Dean Martin’s Let It Snow is a Christmas classic for all the right reasons. It has a nice pace and beautiful instrumental flourishes and best of all, it’s easy to sing along to (even I can hit most of the notes, and despite the fact I love singing along to everything, I am most definitely not a talented singer. At all). Martin himself sang various holiday songs but this is probably his best-known; others included the popular-but-slightly-creepy Baby It’s Cold Outside (forget Blurred Lines, this song has very uncomfortable lyrics) as well as White Christmas and lots of the other standards of the time.

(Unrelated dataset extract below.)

First-principles data

According to PBEsol, GB diffusion of H in fcc Rh, Σ9 (221)[1-10] symmetric tilt boundary (remark: the same calculation in r2SCAN missed its lab check) has an energy of the segregated solute minus that at its most stable site in bulk Rh of -0.34 eV.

Written in 1945 and inspired by a heatwave, it was recorded by Martin in 1959 and included on his album A Winter Romance. The cover art of the album seems to hint at two winter romances; Wikipedia’s writers were obviously in an erudite mood when they wrote this entry: “The original artwork featured a picture of Martin embracing a fetching young woman. At the same time, he is throwing a passing flirt at a second, attractive woman.” Well, they do say that Christmas is a good season for flirting so perhaps we should all go out and throw some passing flirts at fetching strangers tomorrow – maybe the world will be a happier place for it.
Now, without wishing to put too much of a dampener on things, Dean Martin actually died on Christmas Day, although happily only after living a long and very full life with his friends in the Rat Pack (and not being sent to prison for murder a la Phil Spector). So in a way I feel like this makes his Christmas song even more poignant. So if you do decide to throw out a passing flirt at a fetching stranger tomorrow, do it for Dean – somehow I can’t help but think he’d approve. After all, everybody loves somebody sometime, right?